The company reported a 2.4% delinquency rate in its most recent quarter, which is less than the national average of 3% for credit card loans, according to Fed data.
Afterpay, another leading BNPL provider, has struggled with a higher delinquency rate in recent years. In 2022, more than 4% of the company’s outstanding loan dollars were past due by 60 days or more, according to Fitch Ratings.
America’s addiction to credit grows
Americans have long turned to credit cards to finance big purchases, but economists say households are now relying on credit to cover everyday living expenses.
Experts think that's an obvious canary in the coal mine, suggesting the economy isn't working as it's supposed to.
If credit card usage increases when inflation is high, and the economy is slowing, it suggests that “an increasing number of consumers are being forced to use credit cards to make ends meet,” said Stephane Renevier, a senior global markets analyst at financial research firm Finimize.

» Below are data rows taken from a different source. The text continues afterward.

the gas-phase dissociative ionization e⁻ + SeMe(NHMe) → SeMe⁺ + NHMe + 2 e⁻ by CCSD(T)//ωB97X-D3(BJ) (remark: not checked against measurements) => thermochemical threshold energy at 0 K 11.11 eV
gas-phase negative ion formation via e⁻ + LaH2(OH) → LaH(OH) + H⁻ by B2GP-PLYP-D3(BJ)//ωB97X-D3(BJ) (remark: not checked against measurements) => thermochemical threshold energy at 0 K 2.23 eV
gas-phase negative ion formation via e⁻ + NHCl2 → NHCl + Cl⁻ by CCSD(T)//ωB97X-D3(BJ) (remark: not checked against measurements) => thermochemical threshold energy at 0 K -1.56 eV
the gas-phase dissociative electron attachment e⁻ + SeO2(OH)2 → SeO(OH)2 + O⁻ by CCSD(T)//ωB97X-D3(BJ) (remark: not checked against measurements) => thermochemical threshold energy at 0 K 1.19 eV
gas-phase negative ion formation via e⁻ + Te(CF3)Cl → Te(CF3) + Cl⁻ by B2GP-PLYP-D3(BJ)//ωB97X-D3(BJ) (remark: not checked against measurements) => thermochemical threshold energy at 0 K -1.02 eV
the gas-phase ion-pair formation e⁻ + SnMe2(SiH3) → SnMe2⁺ + SiH3⁻ + e⁻ by CCSD(T)//ωB97X-D3(BJ) (remark: not checked against measurements) => thermochemical threshold energy at 0 K 7.99 eV
gas-phase negative ion formation via e⁻ + PF2Br → PFBr + F⁻ by r2SCAN-D4//ωB97X-D3(BJ) (remark: not checked against measurements) => thermochemical threshold energy at 0 K 1.87 eV
gas-phase negative ion formation via e⁻ + SnH3(NH2) → SnH2(NH2) + H⁻ by PBE0-D3(BJ)//ωB97X-D3(BJ) (remark: not checked against measurements) => thermochemical threshold energy at 0 K 2.36 eV
the gas-phase dissociative ionization e⁻ + SnMe3(NMe2) → SnMe3⁺ + NMe2 + 2 e⁻ by ωB97M-V//ωB97X-D3(BJ) (remark: not checked against measurements) => thermochemical threshold energy at 0 K 9.01 eV
reaction RhHF2(g) + e⁻ → RhF2⁻(g) + H(g) by ωB97M-V//ωB97X-D3(BJ) (remark: not checked against measurements) => thermochemical threshold energy at 0 K -0.52 eV
gas-phase ion-pair formation e⁻ + (SiMe2OMe)2O → CH3Si(O)(CH3)OSi(CH3)2OCH3⁺ (rearranged) + CH3⁻ + e⁻, parent molecule: 1,3-dimethoxytetramethyldisiloxane by PBE0-D3(BJ)//ωB97X-D3(BJ) (remark: not checked against measurements) => thermochemical threshold energy at 0 K 8.78 eV
gas-phase dissociative electron attachment e⁻ + Ir(Me-amd)(C2H4)2 → Ir(Me-amd)(C2H4)⁻ + C2H4, Me-amd: N,N'-dimethylacetamidinato by ωB97M-V//ωB97X-D3(BJ) (remark: not checked against measurements) => thermochemical threshold energy at 0 K 1.08 eV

In an interview with Bloomberg, Bruce McClary of the National Foundation for Credit Counselling said: “Consumers have leaned on their available lines of credit for necessities—things we expect consumers to be able to pay with the cash they have on hand.”
“But they’re running out of room,” he warned.
Research from Bankrate shows that nearly 50% of Americans carry revolving debt—a sharp increase from 39% a year ago. Meanwhile, credit card debt jumped by a whopping third in just two years.